Market Realist Chronicles: Protect your investments from a stock market bubble (Part 4 of 5)
A metric to help you predict investor behavior
What you need is a metric to predict the likelihood of investors spooking. The short interest ratio gives you this key information.
The short interest ratio tells you how many shares investors have sold short versus the average daily volume. This shows you how many investors are betting the market will fall. In other words, the short interest ratio tells you how many days it would take for an investor betting against the market to get out of their position.
The short interest ratio is currently at a ten-year high. The last time the ratio went past the current 3.7x was in January of 2004. This indicator doesn’t guarantee that the market will fall. But it’s a good measure of how many investors in your camp believe this rally isn’t sustainable.
III. The third step of my framework is putting it all together to decide how to react
How should you react?
So what should you do? Your gut feeling tells you the market is too optimistic. The futures market points toward a decline. And the short interest ratio is shouting “fire!”
So far, you know two key things:
- The economy is very fragile
- Investors are getting skeptical about the market
Now you need to understand what the downside is and what your alternatives are.

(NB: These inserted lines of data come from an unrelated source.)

With BLYP, we obtain for Ga2BAs2Sb (Imm2) a mean electron mass of 0.16 electron masses.
With HISS+SOC, we obtain for a (100) slab of TiTe (Pnma) (10.1 Å thick film) (remark: doubtful) a computed band gap of 0.5 eV.
With HSE, we obtain for Tl2MnSnTe4 (I-42m) (remark: not the ground state) a lattice constant a of 8.642 Å, a lattice constant c of 7.160 Å, a density of 6.788 g/cm³, a mean distance to the nearest neighbour of 2.976 Å and a shortest distance between two atoms of 2.768 Å. When Tl2MnSnTe4 (I-42m) is measured, a = 8.45, c = 7.108 Å (175 K, diffraction).
Calculations on Ti5Rh4Pt (P4/mmm) with r²SCAN yield a volume of 15 Å³ per atom.
With WC, we obtain for a (11-20) slab of LaScP2 (R-3m) (11.9 Å thick film) a density of states within about 0.2 eV of the Fermi level of 0.258 states/eV per atom.
Calculations on the point defect Zr_Nb (site 3 of 5) in Nb14VSn (P4/mmm) (1/28 substitution) with r²SCAN+SOC yield a density of states within about 0.4 eV of the Fermi level of 1.123 states/eV per atom.
Calculations on a (001) slab of Ba2NiO4 (I4/mmm) (6.4 Å thick film) with r²SCAN yield a density of states within about 0.2 eV of the Fermi level of 0.893 states/eV per atom.
With r²SCAN, we obtain for the point defect W_Mg in MgCN2 (R-3m) (1/13 substitution) a lattice constant a of 3.252 Å, a lattice constant c of 14.22 Å, a mean distance from the doped site to its 6 nearest neighbours of 2.184 Å and a change in volume per atom of -0.118 %.
Calculations on zinc blende BePo with HSE yield a computed band gap of 2.2 eV.
With MS-PBEl, we obtain for the point defect Al_i^× in In5Al3Sb8 (Cm) (vs. pure elements, 48 atoms/cell) (remark: doubtful: it includes the strain energy of another functional's geometry) a defect formation energy of 2.0 eV.
Calculations on RhNi3 (Pm-3m) with HSE (remark: doubtful: it includes the strain energy of another functional's geometry) yield an energy of formation of -0.1 eV per atom.
Calculations on Fe4RuSi7 (Amm2) (dopants far apart) with WC yield a density of states within about 0.4 eV of the Fermi level of 0.616 states/eV per atom.
Calculations on a (110) slab of NiPS (Pca2_1) (7.7 Å thick film) with DFT-LDA (remark: doubtful: it includes the strain energy of another functional's geometry) yield a surface energy of 1.2 J/m².
With DFT-LDA, we obtain for a (100) slab of TiMoVO6 (P4_2nm) (9.4 Å thick film) (remark: doubtful: it includes the strain energy of another functional's geometry) a surface energy of 1.2 J/m².
Calculations on Ta5Nb3N8 (Amm2) with r²SCAN yield a volume of 11 Å³ per atom.
Calculations on the point defect Ga_Zn^× (site 1 of 3) in Sr2Zn4Ga3Ge (C222) (30-atom host supercell) with HISS yield a density of states within about 0.4 eV of the Fermi level of 0.271 states/eV per atom.
Calculations on the point defect Ca_Cd in rock salt CdS (1/16 substitution) with GGA-PBEsol yield a lattice constant a of 5.413 Å, a mean distance from the doped site to its 6 nearest neighbours of 2.773 Å and a change in volume per atom of 0.902 %.
With GGA-PBEsol, we obtain for the (10-10) surface of Ni3Al (P63/mmc) (8.7 Å film) a mean distance to the nearest neighbour of 2.423 Å, a distance between the film's outermost nuclei of 7.106 Å and a shortest distance between two atoms of 2.379 Å.
Calculations on the (10-10) surface of Y3FeAl3Sn2 (P-62m) (18.6 Å film) with r²SCAN yield a density of states within about 0.2 eV of the Fermi level of 0.422 states/eV per atom.
With r²SCAN, we obtain for a (110) slab of LaScAl2 (P4/mmm) (12.5 Å thick film) a surface energy of 1.1 J/m².
Calculations on Y8IrZn2 (C2/m) with HSE (remark: doubtful: it includes the strain energy of another functional's geometry) yield an energy of formation of -0.4 eV per atom.
Calculations on a (110) slab of V2WRh (P4/mmm) (6.4 Å thick film) with HISS+SOC (remark: doubtful: it includes the strain energy of another functional's geometry) yield a surface energy of 2.9 J/m².
With HSE, we obtain for a neutral Al vacancy (site 5 of 5) in Al5BN3As3 (P3m1) (48-atom cell) a density of states within about 0.4 eV of the Fermi level of 0.061 states/eV per atom.
Calculations on Cu2ZnSnS4 (I-42m) with DFT-LDA yield a computed widest gap near the Fermi level of 0.207 eV and a computed gap between filled and empty levels of 0.207 eV.
With HSEsol, we obtain for a (010) slab of Pd2Se3 (Pbcn) (9.8 Å thick film) a density of states within about 0.2 eV of the Fermi level of 0.418 states/eV per atom.
Calculations on the point defect Sc_Mg^× in MgSc2Al9 (P4/mmm) (48-atom host supercell) with OFR2 yield a density of states within about 0.4 eV of the Fermi level of 0.364 states/eV per atom.
Calculations on a (100) slab of SrPtGe3 (I4mm) (6.7 Å thick film) with GGA-PBEsol (remark: doubtful) yield a density of states within about 0.2 eV of the Fermi level of 0.486 states/eV per atom.
Calculations on Sn2TiS4Se2 (C2/m) with rMS-RPBEl (remark: doubtful: it includes the strain energy of another functional's geometry) yield an energy of formation of -0.5 eV per atom.
Calculations on the point defect V_Al^× (10-fold site) in Ba3Al5 (P6_3/mmc) (32-atom host supercell, Al-rich regime) with MACE-MPA-0 (machine-learned potential) yield a defect formation energy of 1.4 eV.
Calculations on a 2D slab of Mg2Ga2S2Se3 (P-3m1) (number of layers: 1) with r²SCAN+rVV10 yield a hole mass (harmonic mean over directions) of 0.394 m_e.
With r²SCAN+SOC, we obtain for the point defect Al_Sn in SiSn (Pmna) (1/16 substitution) a density of states within about 0.4 eV of the Fermi level of 0.088 states/eV per atom.
With r²SCAN, we obtain for the point defect Ga_Al (2-fold site) in RhAl3 (P4_2/mnm) (1/24 substitution) a lattice constant a of 6.517 Å, a lattice constant c of 6.367 Å, a mean distance from the doped site to its 2 nearest neighbours of 2.473 Å and a change in volume per atom of 0.074 %.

DFT results

Within DFT-r2SCAN, PtSr2SbO6 (space group No. 12) is found to have an electron DOS mass mde of 10 m_e, an effective density of states for electrons at room temperature of 8.2e+20 cm^-3, an energy distance to the next-lowest conduction band with the same spin orientation of 2.50 eV, a mh* of 2.8 m_e, a density of states effective mass of holes of 5.9 m_e and a valence-band effective DOS at room temperature of 3.6e+20 cm^-3. Within DFT-r2SCAN, InCu2Ca5 (space group No. 140) is found to have a mean imaginary dielectric constant ε₂ due to interband transitions at wavelengths of 800 to 2500 nm of 35. BeW2B (space group No. 38) was studied in DFT-r2SCAN, where its DOS at EF with SOC equals 0.36 per eV per atom and its E_coh (SOC) equals 6.66 eV per atom. C12H32Er2O22 (space group No. 2) was studied in r2SCAN+rVV10 shifted to the HSE06 gap, where its index of refraction at 30° to the a-axis for a wavelength of 589 nm equals 1.57, its index of refraction at 589 nm for light polarized 47° from the c-axis equals 1.58 and its real part of the refractive index at 589 nm with the electric field 43° off the b axis equals 1.61. Within DFT-HSE06, Cs2Co(SO4)2·6H2O (space group P21/c) is found to have a calculated band gap of 5.13 eV. Within r2SCAN+U, Pb2CuB2O6 (space group No. 14) is found to have an average volume per atom of 12.7 A^3/atom. Within DFT-r2SCAN, Sr6ON2F3 (space group C2/m) is found to have a number of interstitial electrons per formula unit of 0.25. NH4NaLi2S2O8 (space group No. 5) was studied in DFT-r2SCAN, where its stiffness coefficient c44 equals 18.5 GPa, its stiffness coefficient c55 equals 16.5 GPa, its stiffness coefficient c66 equals 21.2 GPa, its stiffness coefficient c15 equals 2.2 GPa, its stiffness coefficient c25 equals -2.7 GPa and its stiffness coefficient c35 equals 0.5 GPa. K2CdCr2O8·2H2O (space group No. 2) was studied in DFT-r2SCAN, where its energy separation ΔE to the next valence band equals 0.18 eV. Ca5Ge2As2 (space group No. 64) was studied in r2SCAN+rVV10, where its smallest germanium–germanium separation d_min equals 2.42 Å and its first-neighbor distance r(Ca–As) equals 2.96 Å. Within DFT-r2SCAN, AlGaCuTa (space group No. 47) is found to have an electric field gradient (EFG) Vzz at aluminum nuclei of 3.21 ×10²¹ V/m², an EFG asymmetry parameter η at the Al site of 0.47, a magnitude of e²qQ/h at the Al site of 11.4 MHz and a highest Al NQR frequency of 3.28 MHz. Within r2SCAN+rVV10, CsLi2BrCl2 (space group Cmcm) is found to have a first-neighbor distance r(Li–Cl) of 2.27 Å, a first-neighbor distance r(Li–Br) of 2.54 Å and a first-neighbor distance r(Cs–Cl) of 3.63 Å. Ga4Zn2Sr3 (space group No. 12) was studied in DFT-r2SCAN, where its bare Drude plasma energy equals 3.64 eV, its lowest bare plasma energy over all polarisations equals 2.65 eV, its lowest plasmon excitation energy equals 11.23 eV, its quasi-static Q_LSPR (−ε1/ε2) at 633 nm equals 0.88, its αs (opaque sample) equals 44 % and its luminous transmittance of a 10 nm thick film equals 53 %. CoLi3H6 (space group No. 12) was studied in DFT-r2SCAN, where its E_f equals -0.36 eV per atom. Within DFT-r2SCAN, NiWP (space group No. 189) is found to have a W 5d projected DOS at the Fermi level (states/eV per W atom) of 1.31, a Ni 3d projected DOS at the Fermi level (states/eV per Ni atom) of 0.71 and a P 3p projected DOS at the Fermi level (states/eV per P atom) of 0.18. AuRb3Cs2P2 (space group No. 194) was studied in r2SCAN+rVV10, where its average volume of cesium atoms by Bader partitioning equals 41.8 Å³, its average volume of rubidium atoms by Bader partitioning equals 30.1 Å³, its average volume of gold atoms by Bader partitioning equals 34.8 Å³ and its average volume of phosphorus atoms by Bader partitioning equals 42.4 Å³. InAg4Y (space group No. 216) was studied in DFT-r2SCAN, where its Y 4d projected DOS at the Fermi level (states/eV per Y atom) equals 0.12, its Ag 4d projected DOS at the Fermi level (states/eV per Ag atom) equals 0.007, its In 5s projected DOS at the Fermi level (states/eV per In atom) equals 0.003 and its In 5p projected DOS at the Fermi level (states/eV per In atom) equals 0.14. BaFe2CmO5 (space group P4/mmm) was studied in r2SCAN+U, where its occupation n_5p per Ba atom equals 5.9, its occupied Ba 5p band center relative to the valence band maximum equals -12.81 eV, its occupation n_3d per Fe atom equals 5.9, its occupied Fe 3d band center relative to the valence band maximum equals -6.16 eV, its Cm 6d orbital occupancy per atom equals 1.3 and its occupied Cm 6d band center relative to the VBM equals -4.71 eV. Within DFT-r2SCAN, Pm2PrRb3O6 (space group No. 12) is found to have an average volume per atom of 18.8 A^3/atom. Within r2SCAN+U shifted to the HSE06 gap, InVF4 (space group C2/c) is found to have a n∞ of 1.87, a high-frequency relative permittivity of 3.49, an optical constant n at 589 nm of 1.98, a Δn(λ → ∞) of 0.123, a birefringence at a wavelength of 589 nm of 0.263 and a threshold energy for direct absorption of 1 per micrometer of 2.18 eV. ScYCa2 (space group No. 99) was studied in DFT-r2SCAN, where its E_f equals 0.10 eV per atom. NpCoCsSe3 (space group No. 63) was studied in r2SCAN+rVV10 shifted to the HSE06 gap, where its n∞ equals 3.03, its high-frequency relative permittivity equals 9.20, its optical constant n at 589 nm equals 2.57, its Δn(λ → ∞) equals 1.422, its birefringence at a wavelength of 589 nm equals 0.746 and its threshold energy for direct absorption of 1 per micrometer equals 0.84 eV. Zn5Rh6B (space group No. 71) was studied in DFT-r2SCAN, where its L* equals 76, its a* equals -2, its b* (CIELAB color) equals 1 and its C* equals 2. Within r2SCAN+rVV10, C11H13BrO2Se (space group No. 9) is found to have an electron m* (∥ c) of 0.84 m_e and an electron effective mass perpendicular to the bc plane of 11 m_e. Ta5W4Fe (space group P4/mmm) was studied in DFT-r2SCAN, where its resistivity × MFP, worst axis equals 20.4 ×10⁻¹⁶ Ω m². PuSc2I6 (space group No. 12) was studied in r2SCAN+rVV10, where its effective mass of electrons equals 5.50 m_e. Ni2HfMg (space group No. 225) was studied in DFT-r2SCAN, where its Hf 5d projected DOS at the Fermi level (states/eV per Hf atom) equals 0.78 and its Ni 3d projected DOS at the Fermi level (states/eV per Ni atom) equals 0.55. NiFeHf2 (space group No. 123) was studied in DFT-r2SCAN, where its R(450 nm) equals 42 %, its R(550 nm) equals 48 %, its R(633 nm) equals 46 % and its R(650 nm) equals 46 %. Pb3Ba (space group No. 166) was studied in DFT-r2SCAN, where its interband ε2 at 0.5 eV equals 93, its interband ε2 at 0.75 eV equals 59, its interband ε2 at 1 eV equals 40, its interband ε2 at 1.25 eV equals 30, its interband ε2 at 1.5 eV equals 26 and its interband ε2 at 2 eV equals 19. Within DFT-r2SCAN, FeCo2Rh9 (space group P4/mmm) is found to have a resistivity × MFP, worst axis of 8.02 ×10⁻¹⁶ Ω m² and a current spin polarisation P of 25 %. Within DFT-r2SCAN, Co4ScLaB4 (space group No. 123) is found to have a shear modulus of 100 GPa, a modulus of elasticity of 251 GPa, a transverse contraction ratio of 0.25, a mass density of 6.62 g/cc, a bulk modulus of elasticity of 165 GPa and a universal anisotropy index A^U of 0.42. VRbS3 (space group No. 36) was studied in r2SCAN+rVV10, where its effective mass of electrons equals 2.70 m_e.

Chances are that the market will soon at least take a breather and dip back down. It’s important to understand that earnings season is just getting started. So you can expect some market volatility ahead.
You can’t know for sure if earnings will be positive. But the market does seem to expect more than a modest increase in earnings. The high short interest ratio might tell you that any disappointment at this point could burst the bubble and bring investors back to reality.